Product Selector

Fusion 5.9
    Fusion 5.9

    Use Tika Asynchronous Parsing

    This document describes how to set up your application to use Tika asynchronous parsing.

    Unlike synchronous Tika parsing, which uses a parser stage, asynchronous Tika parsing is configured in the datasource and index pipeline. For more information, see Asynchronous Tika Parsing.

    Field names change with asynchronous Tika parsing.

    In contrast to synchronous parsing, asynchronous Tika parsing prepends parser_ to fields added to a document. System fields, which start with _lw_, are not prepended with parser_.

    If you are migrating to asynchronous Tika parsing, and your search application configuration relies on specific field names, update your search application to use the new fields.

    Configure the connectors datasource

    1. Navigate to your datasource.

    2. Enable the Advanced view.

    3. Enable the Async Parsing option.

      Enable async option

      Fusion 5.12 uses your parser configuration when using asynchronous parsing.

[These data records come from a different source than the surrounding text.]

Compound; Space group; Case; measured; Functional; Result
rubidium niobate; #99; -; RbNbO3 (P-1): volume = 17.27 Å³/atom (diffraction); r2SCAN meta-GGA; V/N 16.2 Å³/atom
LiNbRu2; Fm-3m; -; -; r2SCAN meta-GGA; "highest Γ-point phonon frequency without LO–TO splitting 454 cm⁻¹; minimum optical vibrational frequency 147 cm⁻¹; RMS phonon frequency 251 cm⁻¹"
Li2AuAlP2 (lithium gold aluminum phosphide); #72; -; -; r2SCAN, of the electrons alone, at long wavelengths; "double refraction 1.016; n 3.260"
Ta2O5; Cmmm; -; Ta2O5 (Pmmm): volume = 12.73 Å³/atom (diffraction); r2SCAN meta-GGA; V/N 13.8 Å³/atom
Ba2PtHg; Fm-3m; -; -; PBEsol with the coupling to phonons; electronic specific heat coefficient γ 11.79 mJ/(mol K²)
CuHgSeCl; #55; -; volume = 23.54 Å³/atom (diffraction); r2SCAN+D4; V/N 23.4 Å³/atom
molybdenum dihydride; #225; -; -; DFT (PBEsol); "ω_log 19.3 meV; clean-limit London penetration depth 36 nm; ξ_clean 45 nm; superconducting gap anisotropy on the Fermi surface 38 %; λ × mean-squared phonon energy 1493 meV²"
TlAlSe2 (thallium aluminum selenide); #140; -; -; r2SCAN+rVV10; "density 6.25 g/cm3; energy above the lowest-energy combination of other phases -71 meV atom⁻¹; E_coh per atom 3.75 eV per atom"
SrBi3Te4; Pm-3m; -; -; r2SCAN meta-GGA; V/N 34.8 Å³/atom
β-Ni3Sb; -; -; -; r2SCAN meta-GGA; magnetization M 0.00 Bohr magnetons per atom
KRuAs (potassium ruthenium arsenide); #129; -; -; r2SCAN meta-GGA; V/N 29.8 Å³/atom
Bi2Sb (bismuth antimonide); #164; -; -; r2SCAN meta-GGA; "solar absorptivity of a planar surface 3 %; plasmonic quality factor −ε1/ε2 at 250 nm 3.49; reflectance (250 nm) 76 %; visible light transmittance of a film 10 nm thick 27 %; polarization-dependent reflectance difference (250 nm) 4 points"
KCaPt2P2 (potassium calcium platinum phosphide); #44; -; -; r2SCAN meta-GGA; "density 7.14 g/cm3; E_coh per atom 4.38 eV per atom; N(EF) 0.50 per eV per atom"
intermetallic Rh2NbSn; #139; -; -; r2SCAN meta-GGA; "density 10.75 g/cm3; energy above the lowest-energy combination of other phases 65 meV atom⁻¹; E_coh per atom 5.64 eV per atom; N(EF) 0.56 per eV per atom"
scandium sesquiselenide; #71; -; -; r2SCAN meta-GGA; "electronic contribution to the dielectric constant 8.62; minimum optical vibrational frequency 78 cm⁻¹; highest Γ-point phonon frequency including LO–TO splitting 311 cm⁻¹; maximum principal refractive index n_max 3.05; maximum principal value of the scandium Born effective charge tensor 4.48 e"
zircon-type terbium orthoarsenate; -; -; -; r2SCAN meta-GGA; "density 6.23 g/cm3; energy above the lowest-energy combination of other phases -228 meV atom⁻¹"
KLiTiO3 (potassium lithium titanium oxide); #15; -; -; HSE06 hybrid DFT; static dielectric constant 12.5
InTeI; P63mc; -; -; r2SCAN+rVV10; "hole effective mass in the heaviest direction 2.23 m_0; vertical energy spacing from the valence band edge to the next band below 0.00 eV; minimum CB to CB+1 separation ΔE_min around the CBM 0.63 eV; closest approach in energy of the top valence band to the next lower band around the VBM 0.00 eV"
defect chalcopyrite zinc gallium sulfide; #82; temperature: 300, bands: hse06, carriers: holes, doping: 19; -; phonons at Γ and the response to a field (r2SCAN); "AMSET input static dielectric constant ε0 8.6; effective polar optical phonon energy ħω_po 39 meV"
ErRu3C (erbium ruthenium carbide); #221; -; -; r2SCAN meta-GGA; "density 11.49 g/cm3; energy above the lowest-energy combination of other phases -27 meV atom⁻¹; N(EF) 0.44 per eV per atom"
monoclinic strontium metaniobate; -; -; band gap = 4.18 eV (powder, UV-vis diffuse reflectance absorption edge); HSE06 hybrid DFT; computed smallest direct gap 4.53 eV
WS2; Pnnm; -; -; r2SCAN+rVV10; magnetization M 0.00 Bohr magnetons per atom
NaDyTi2O6; R3; -; -; DFT (PBEsol); formation energy per atom -3.10 eV per atom
strontium monohydride; #164; -; -; r2SCAN meta-GGA; "density 2.83 g/cm3; energy above the lowest-energy combination of other phases 68 meV atom⁻¹; E_coh per atom 2.49 eV per atom; N(EF) 0.51 per eV per atom"
Ca2CdP2 (calcium cadmium phosphide); #36; -; -; r2SCAN+rVV10; static dielectric constant 16.1
Sr3SiI2; Immm; -; -; GW (G0W0@r2SCAN); computed band gap Eg 0.77 eV
CaZnAsF; #166; temperature: 300; -; Boltzmann equation in PET-MAD, on a structure that the potential relaxed and DFT didn't; "wave-like tunneling fraction of κL at 300 K from the Boltzmann transport equation with a machine learning potential 8 %; relative weight of the four-phonon channel in the scattering of phonons that carry heat, from MLIP-based Boltzmann transport at 300 K 8 %; thermal-conductivity-weighted median phonon mean free path at 300 K from the BTE with a machine-learning interatomic potential 21.7 nm"
intermetallic Ti2Cu; #139; -; -; r2SCAN meta-GGA; ρ(300 K) for 8 nm × 8 nm wire from r2SCAN 44.8 μΩ-cm
Sr2NbMoO6; Fm-3m; -; -; r2SCAN meta-GGA; formation energy per atom -2.91 eV per atom
manganese(III) bromide; #146; -; -; r2SCAN+rVV10; "electron DOS mass 3.12 m_0; lightest principal electron mass 1.28 m_0; maximum directional electron effective mass 2.36 m_0; energy of the next band above the CBM at the same k-point, relative to the CBM 0.29 eV; hole density-of-states effective mass 12.33 m_0; minimum eigenvalue of the hole effective-mass tensor 5.60 m_0"
CsMgSb (cesium magnesium antimonide); #187; -; -; r2SCAN+rVV10; V/N 40.3 Å³/atom
intermetallic YbCu5; #191; -; -; BEEF-vdW; "density 8.66 g/cm3; N(EF) 0.61 per eV per atom"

      The asynchronous parsing service performs Tika parsing using Apache Tika Server.

      In Fusion 5.8 through 5.11, other parsers, such as HTML and JSON, are not supported by the asynchronous parsing service. By enabling asynchronous parsing, the parser configuration linked to your datasource is ignored.

      In Fusion 5.12 and later, other parsers, such as HTML and JSON, are supported by the asynchronous parsing service. By enabling asynchronous parsing, the parser configuration linked to your datasource is used.

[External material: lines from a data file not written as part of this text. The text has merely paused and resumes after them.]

PBE gives Na₂NiO₂ [Immm] a lowest Γ-point phonon frequency excluding acoustic modes (imaginary reported as negative) of 129.4 cm-1.
PET-OMat-S (machine-learned potential) gives In2BAlN4 [Pm] a lowest Γ-point phonon frequency excluding acoustic modes (imaginary reported as negative) of -407.6 cm-1.
MACE-MPA-0 (machine-learned potential) gives ordered Ge₀.₅Sn₂.₅N₄ [Pm] a lowest Γ-point phonon frequency excluding acoustic modes (imaginary reported as negative) of -49.72 cm-1.
GFN1-xTB (tight binding) gives InGaAl₂P₄ [R3m] (-2% equibiaxial strain in (0001)) a lowest Γ-point phonon frequency excluding acoustic modes (imaginary reported as negative) of 40.76 cm-1.
PBE predicts that defect chalcopyrite zinc gallium selenide has a lowest Γ-point phonon frequency excluding acoustic modes (imaginary reported as negative) of 77.02 cm-1, a one-third of the trace of the high-frequency dielectric tensor of 7.704 and a polarization-averaged long-wavelength refractive index of 2.776.
rev-vdW-DF2 predicts that MoSTe [R3m] (-1.6% equibiaxial strain in (0001)) has a lowest Γ-point phonon frequency excluding acoustic modes (imaginary reported as negative) of 159.4 cm-1.
PET-OMat-S (machine-learned potential) gives Mn₅Co₄Pd [P4/mmm] a lowest Γ-point phonon frequency excluding acoustic modes (imaginary reported as negative) of 76.29 cm-1.
SevenNet-l3i5+D3(BJ) (machine-learned potential) predicts that LaYO3 [P3m1] (-1% biaxial strain in the (10-10) plane) has a lowest Γ-point phonon frequency excluding acoustic modes (imaginary reported as negative) of 114.0 cm-1.
MACE-MPA-0 (machine-learned potential) predicts that Sc₃YAl₂N₆ [C2/m] has a lowest Γ-point phonon frequency excluding acoustic modes (imaginary reported as negative) of -223.9 cm-1.
SevenNet-0 (machine-learned potential) predicts that LaNbInC [P63mc] has a lowest Γ-point phonon frequency excluding acoustic modes (imaginary reported as negative) of 38.06 cm-1.
PET-OMAD-S (machine-learned potential) predicts that YPS₄ (yttrium thiophosphate) [I4̄] has a lowest Γ-point phonon frequency excluding acoustic modes (imaginary reported as negative) of 83.01 cm-1.
LDA gives cubic cesium calcium chloride (+1.5% equibiaxial strain in (110)) a lowest Γ-point phonon frequency excluding acoustic modes (imaginary reported as negative) of 43.08 cm-1.
PET-MAD-S 1.6 (machine-learned potential) gives AuScZn₂ [Fm3̄m] (with the lattice vectors of AuAgZn₂) a lowest Γ-point phonon frequency excluding acoustic modes (imaginary reported as negative) of 126.6 cm-1.
r2SCAN gives SnPbSi₆ [R3m] a lowest Γ-point phonon frequency excluding acoustic modes (imaginary reported as negative) of 63.33 cm-1.
rVV10 predicts that ordered In₀.₅Ga₀.₅Se [P6₃mc] has a lowest Γ-point phonon frequency excluding acoustic modes (imaginary reported as negative) of 17.11 cm-1.
PBEsol gives Sn₂GeSiO₈ [Cmmm] (ε_[001] = -2.4%, uniaxial) a lowest Γ-point phonon frequency excluding acoustic modes (imaginary reported as negative) of 118.6 cm-1, a one-third of the trace of the high-frequency dielectric tensor of 4.269 and a polarization-averaged long-wavelength refractive index of 2.066.
MEAM (force field) predicts that omega-titanium (+2% equibiaxial strain in (101̄0)) has a lowest Γ-point phonon frequency excluding acoustic modes (imaginary reported as negative) of 90.67 cm-1.
SevenNet-0 (machine-learned potential) predicts that ScZrC₂ [R3̄m] has a lowest Γ-point phonon frequency excluding acoustic modes (imaginary reported as negative) of 191.0 cm-1.
PBE gives GaAlAsSb [P3m1] a lowest Γ-point phonon frequency excluding acoustic modes (imaginary reported as negative) of 50.99 cm-1.
PET-OMat-S (machine-learned potential) predicts that rutile hafnium oxide (+3% equibiaxial strain in (001)) has a lowest Γ-point phonon frequency excluding acoustic modes (imaginary reported as negative) of 97.53 cm-1.
LDA gives zinc-blende gallium arsenide (shear strain of +3% between the [110] and [001] directions) a lowest Γ-point phonon frequency excluding acoustic modes (imaginary reported as negative) of 269.0 cm-1.
SevenNet-l3i5+D3(BJ) (machine-learned potential) predicts that CeCuSnH [P3̄m1] has a lowest Γ-point phonon frequency excluding acoustic modes (imaginary reported as negative) of 78.64 cm-1.
MACE-MPA-0 (machine-learned potential) gives Y₄Pd₄AlBi [P4/m] a lowest Γ-point phonon frequency excluding acoustic modes (imaginary reported as negative) of 56.00 cm-1.
Experiment gives SiC (R3m) an electronic permittivity of 6.52 (15R, in the basal plane, 300 K) and a refractive index of 2.69 (15R, at 589.5 nm, along c, 300 K). Experiment gives SiC (15-layer polytype, R3m) a size of the birefringence of 0.0474 (doped, at 584 nm, interference fringes in a prism). PBEsol gives 15R-silicon carbide a lowest Γ-point phonon frequency excluding acoustic modes (imaginary reported as negative) of 161.4 cm-1, a one-third of the trace of the high-frequency dielectric tensor of 7.199, a polarization-averaged long-wavelength refractive index of 2.683 and a n_e − n_o of 0.051.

Calculated properties

[r2SCAN+rVV10//rev-vdW-DF2] reaction SiOCH(CH3)2* → CH3CH(CH3)O* + Si* on Si-terminated C54-TiSi2(111) (remark: the same calculation in rev-vdW-DF2 missed its lab check): intrinsic activation energy of the surface step, from the adsorbed reactant = 1.00 eV
[ωB97M-V without VV10//ωB97X-D3(BJ)] gaseous SrH2, name: strontium dihydride: dipole moment μ = 5.64 D
[transition-state theory on ωB97M-V//r2SCAN+rVV10] amorphous SiO2 with 4.1 OH per nm², tetraisopropoxohafnium adsorbed, 1.45 nm² cell (remark: not checked against measurements; one patch of a glass that a learned potential made; the slab has a lower form): Arrhenius activation energy of molecular desorption at 250 °C = 1.60 eV, log10(k_des/s⁻¹) for molecular desorption at 150 °C = 2.2, log10(k_des/s⁻¹) for molecular desorption at 250 °C = 5.8, log10(k_des/s⁻¹) for molecular desorption at 350 °C = 8.3, log10(k_des/s⁻¹) for molecular desorption at 450 °C = 10.1
[rev-vdW-DF2//r2SCAN+rVV10] amorphous-phase HfO2, θ(F) = 6.7 nm⁻², ligand transfer F* + AlH(CH3)2 → H* + AlF(CH3)2, which hands H to a top Hf atom (originally bonded to 5 F and 1 O), 1.19 nm² cell (remark: not checked against measurements; one patch of a glass that a learned potential made; the surface is metastable, as it has a lower form): E_ads of the reactant prior to reaction (more negative = stronger binding) = -1.72 eV, reaction energy at infinite separation of both reactants and products = 0.24 eV, energy of the adsorbed product state with respect to the separated reactants = -1.15 eV, energy of the desorbed gaseous product relative to its adsorbed state = 1.39 eV
[HSE06 on r2SCAN geometries] a-In–Ga–Zn–O with cation ratio In:Ga:Zn = 3:1:2, In atom (bonded to 5 O; to 6 O without the defect; 3.90 Å from the defect) at an O vacancy holding one H (charge +1; as H on metal; the missing O was bonded to 1 In, 1 Ga and 2 Zn; nearest metals Ga at 1.7 Å, In at 2.2 Å, Zn at 2.9 Å, Zn at 3.0 Å and Zn at 3.0 Å) (remark: such values missed their lab check, which had only other elements; a learned potential made the glass; includes a lasting rearrangement of the glass): ¹¹⁵In quadrupolar coupling constant C_Q = -426 MHz
[ωB97M-V/SMD//B3LYP-D4] the second transition state in the aqueous cleavage of the Si-Si bond of SiH(OH)-SiH2 in the ring SiH(OH)(SiH2)3 (a cluster model of amorphous silicon) by F⁻, 3 further explicit waters, etchant at 1 mol/L, associative path; at this point: Si-Si breaks: Wiberg bond index (WBI) for the Si-Si bond to the departing group = 0.60, IAO net charge q(Si) of the central atom = 1.03 e, charge of the departing Si atom in the intrinsic atomic orbital basis = -0.11 e
[binary-encounter-Bethe (BEB) theory on Hartree-Fock orbitals with an ωB97M-V threshold] gaseous GeCl3(NH2), name: aminotrichlorogermane (remark: not checked against measurements): electron-impact ionisation rate coefficient for Maxwellian electrons at kT = 2 eV = 1.8e-16 m³/s, electron-impact ionisation rate coefficient for Maxwellian electrons at kT = 3 eV = 2e-15 m³/s, electron-impact ionisation rate coefficient for Maxwellian electrons at kT = 5 eV = 1.6e-14 m³/s, electron-impact ionisation rate coefficient for Maxwellian electrons at kT = 10 eV = 9.1e-14 m³/s
[DFT (r2SCAN)] InGaZnO4 in the amorphous state, O atom (neighbours Zn at 2.07 Å (which has 4 O), In at 2.20 Å (5 O), In at 2.29 Å (5 O), In at 2.36 Å (5 O); 2.4 Å from the defect) at an O vacancy holding one H (charge -1; as H on metal; the missing O was bonded to 3 In; nearest metals In at 1.9 Å, In at 2.0 Å, In at 2.2 Å, Zn at 3.0 Å and In at 3.1 Å) (remark: such values missed their lab check; a learned potential made the glass; it may ionize in a larger cell; metals trap two of the electrons, and in HSE06 such forms are almost never as stable as charge +1): ¹⁷O C_Q = 4.65 MHz, ηQ = 0.53
[RPBE + Boltzmann transport] Au [Fm-3m]: carrier mean free path of the electrons at 295 K, as the ρλ product over the electron-phonon resistivity = 26.8 nm, electronic mean free path at 295 K, weighted by contribution to the current = 27.7 nm
[PBEsol on r2SCAN+rVV10 geometries] perovskite SrTiO3 with 1 Bi and 1 Li both substituting for Sr per 4 formula units, lowest arrangement found, stress-free, space group Pm, pseudocubic axes a ≤ b ≤ c (remark: not checked against measurements): mean Born effective charge Z*aa of Bi = 4.45 e, mean Born charge of bismuth in the b direction = 4.69 e, mean cc component of the Born effective charge tensor of Bi = 4.71 e, mean Born effective charge Z*aa of Ti = 6.44 e, mean Born charge of titanium in the b direction = 6.30 e, mean cc component of the Born effective charge tensor of Ti = 5.44 e
[rev-vdW-DF2] Al(CH3CH(CH2)CH3)F* → AlF* + CH3CH(CH2)CH3* on the Al-terminated Al3Ta(110) surface (remark: the saddle has no imaginary mode on a rigid slab): Al-C bond length in the transition state (breaking bond) = 4.16 Å, ΔZPE‡ (forward) = -0.02 eV
[LC-ωPBE-D3(BJ)/SMD//B3LYP-D4] aqueous cleavage of the Sn-O bond of Sn(CH3)(OH)2-OSn(OH)2CH3 (a cluster model of a tin-oxo resist) by HF2⁻ with NH4⁺, 3 further explicit waters, etchant at 1 mol/L, its parts already together, a path on which the metal first binds the new group (remark: this method missed its lab check; the change with temperature is unreliable; the metal has fewer neighbors than in many solids, so may react far more easily than its film; the metal may hold too few waters; ωB97M-V's barriers on metals are below measured ones; forms with a further bridge, which can be much lower, were left out): base-10 logarithm of the per-bond Eyring rate in s⁻¹ at 80 °C and a pre-associated etchant concentration of 1 mol L⁻¹ = 6.7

    4. Save the datasource configuration.

    Configure the parser stage

    You must do this step in Fusion 5.12 and later. This section does not apply for users of Fusion 5.11 or earlier.
    1. Navigate to Parsers.

    2. Select the parser, or create a new parser.

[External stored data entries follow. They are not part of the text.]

crystal & space group & system & method & remark & result & observed \\
\hline
C15 CaIr$_{2}$ & Fd$\bar{3}$m & - & PET-OMat-S (machine-learned potential) & - & shear modulus (Hill average) 61.95 GPa; Young's modulus (Hill average) 165.3 GPa; elastic constant C11 230.9 GPa; elastic constant C12 133.9 GPa; elastic constant C44 72.96 GPa; Poisson's ratio (Hill average) 0.334 & - \\
FeMn$_{2}$O$_{8}$P$_{2}$ & P2$_{1}$/c & - & r2SCAN & - & magnetic moment 0.00 μB/atom & - \\
ordered Zr$_{0.5}$Ti$_{0.5}$O$_{2}$ & C2/m & (010) plane strained biaxially by -0.75% & r2SCAN & without LO-TO splitting & highest zone-center phonon 866 cm-1 & unstrained Zr0.5Ti0.5O2 (alloy, Pbcn): highest zone-centre phonon = 799 cm⁻¹ (Raman spectroscopy) \\
Pb3ZrTi2O9 & Pm & -1% uniaxial strain along [010] & HSE06 & - & computed band gap 3.32 eV & - \\
AgCsF$_{2}$ & P4/mmm & - & LDA & - & formation energy -1.70 eV/atom & - \\
NiCr2S4 & Fd-3m & - & r2SCAN & doubtful & density of states within about 0.4 eV of the Fermi level 0.431 states/eV per atom; spin polarisation near the Fermi level 77.39 %; largest spin moment on one atom 2.830 μB & NiCr2S4 (monoclinic, C2/m): ordered moment = 2 μB (for Cr, neutron diffraction) \\
AgCl$_{2}$Li & R3m & - & PBEsol & - & density 3.395 g/cm³; mean distance to the nearest neighbour 2.398 Å; lattice constant a 3.989 Å; lattice constant c 19.77 Å; mean distance from the Li site to its 4 nearest neighbours 2.384 Å & - \\
Pb2NbSnO6 & P4/mmm & - & PBE & doubtful & density of states within about 0.2 eV of the Fermi level 0.350 states/eV per atom & - \\
Ge$_{2}$Si$_{2}$WZr & C2 & - & r2SCAN & - & density 8.295 g/cm³; mean distance to the nearest neighbour 2.572 Å; lattice constant a 4.902 Å; lattice constant b 8.940 Å; lattice constant c 4.992 Å; β of the conventional cell 119.3 ° & - \\
Co$_{3}$Ge$_{2}$SiTi$_{3}$ & P$\bar{6}$ & - & PET-OMat-S (machine-learned potential) & - & formation energy -0.66 eV/atom & - \\
NiPdSi$_{2}$ & Pmn2$_{1}$ & (100) plane strained biaxially by -1% & PBE & - & lattice constant a 3.454 Å; lattice constant b 5.380 Å; lattice constant c 5.861 Å; density 6.748 g/cm³; mean distance to the nearest neighbour 2.353 Å; shortest distance from Ni to its first shell of neighbours 2.356 Å & - \\
AsBGaSb & R3m & - & PET-OMAD-S (machine-learned potential) & - & elastic constant C44 41.90 GPa; Poisson's ratio (Hill average) 0.245; Vickers hardness (empirical estimate) 7.338 GPa; longitudinal speed of sound in a polycrystal 5.024 km/s; transverse speed of sound in a polycrystal 2.920 km/s; elastic Debye temperature 354.2 K & - \\
Ga$_{2}$NP & R3m & constrained to the Al$_{2}$NP lattice & r2SCAN & - & density of states within about 0.2 eV of the Fermi level 0.060 states/eV per atom & - \\
Ba$_{2}$CaO$_{6}$W & I4/m & - & PBE+U & - & mean electronic relative permittivity 4.476; long-wavelength refractive index (mean over directions) 2.116; birefringence (extraordinary less ordinary index) 0.016 & - \\
HfPtS4 & P2/m & -4.5% uniaxial strain along [001] & GW (G₀W₀@PBE) & - & computed band gap 1.27 eV & - \\
Hf$_{2}$NbO$_{8}$Zr & Amm2 & (010) plane strained biaxially by +1% & PET-OMAD-S (machine-learned potential) & - & volume 10.9 Å³/atom & - \\
SSeW & - & two-dimensional structure, under an in-plane biaxial strain of +1.5% & Stillinger-Weber (force field) & - & lowest optical phonon at the zone centre (negative if imaginary) 200.9 cm⁻¹ & - \\
CuInO & P2/c & +1.5% strain applied along the [100] axis & PBEsol & - & volume 16.9 Å³/atom & - \\
defect chalcopyrite Al$_{2}$CdS$_{4}$ & - & (110) plane strained biaxially by -1% & rev-vdW-DF2 & - & energy relative to the unstrained cell 1.186 meV/atom; mean in-plane stress, positive in tension -0.854 GPa & - \\
HgCd3S2Se2 & P3m1 & - & Stillinger-Weber (force field) & - & bulk modulus 59 GPa & - \\
ordered Ti$_{0.5}$Zr$_{0.5}$N & P4/mmm & - & PET-MAD-S 1.6 (machine-learned potential) & - & lowest optical phonon at the zone centre (negative if imaginary) 197.5 cm⁻¹ & - \\
O$_{6}$PbSc$_{2}$Sn & Pmm2 & - & PBE0 & - & computed band gap 2.68 eV & - \\
O$_{13}$Pb$_{4}$Sn$_{2}$Ta$_{2}$ & Imm2 & - & PBEsol & - & formation energy -1.97 eV/atom & - \\
C & R$\bar{3}$ & - & r2SCAN & - & volume 5.6 Å³/atom & C (Fd-3m): volume = 5.67 Å³/atom (313 K, diffraction) \\
HfO$_{2}$ & P4$_{2}$/nmc & -3.6% biaxial strain parallel to (001), zero out-of-plane strain & PBEsol & - & lowest optical phonon at the zone centre (negative if imaginary) 122.8 cm⁻¹; mean electronic relative permittivity 5.175 & unstrained HfO2 (phase not stated): electronic permittivity = 4 (refractive index squared) \\
AgAu$_{4}$ & C2/m & - & PET-OMAD-S (machine-learned potential) & - & formation energy -0.02 eV/atom & - \\
monoclinic InSe & - & (001) plane strained biaxially by +2.4% & r2SCAN+rVV10 & - & volume 26.6 Å³/atom & - \\
ordered Ga$_{0.5}$Al$_{0.5}$Sb & Cm & uniaxially strained by +3% along [010], zero transverse strain & r2SCAN & - & mean distance to the nearest neighbour 2.678 Å; shortest distance from Ga to its first shell of neighbours 2.672 Å; longest distance from Ga to its first shell of neighbours 2.706 Å & - \\
AlCu$_{2}$O$_{4}$Sc & P$\bar{3}$m1 & - & r2SCAN & - & bulk modulus 164 GPa & - \\
S$_{3}$Sb$_{2}$ & R$\bar{3}$m & +2.4% biaxial strain parallel to (0001), zero out-of-plane strain & PBE+D3(BJ) & without LO-TO splitting & highest zone-center phonon 271 cm-1 & - \\
AsCd$_{2}$Cl & R3m & at 2 GPa & MACE-MPA-0 (machine-learned potential) & - & volume 29.3 Å³/atom & - \\
Mo$_{5}$N$_{8}$Ti$_{3}$ & Pmm2 & +3% strain applied along the [001] axis & r2SCAN & - & longest distance from Ti to its first shell of neighbours 2.228 Å; mean transverse strain -0.636 % & - \\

    3. From the Add a parser stage menu, select Apache Tika Container Parser.

    4. (Optional) Enter a label for this stage. This label changes the names from Apache Tika Container Parser to the value you enter in this field.

    5. If the Apache Tika Container Parser stage is not already the first stage, drag and drop the stage to the top of the stage list so it is the first stage that runs.

    Configure the index pipeline

    1. Go to the Index Pipeline screen.

    2. Add the Solr Partial Update Indexer stage.

    3. Turn off the Reject Update if Solr Document is not Present option and turn on the Process All Pipeline Doc Fields option:

      Tika config setup

    4. Include an extra update field in the stage configuration using any update type and field name. In this example, an incremental field docs_counter_i with an increment value of 1 is added:

      Tika config setup

    5. Enable the Allow reserved fields option:

      Tika config setup

    6. Click Save.

    7. Turn off or remove the Solr Indexer stage, and move the Solr Partial Update Indexer stage to be the last stage in the pipeline.

      Tika config setup

    Asynchronous Tika parsing setup is now complete. Run the datasource indexing job and monitor the results.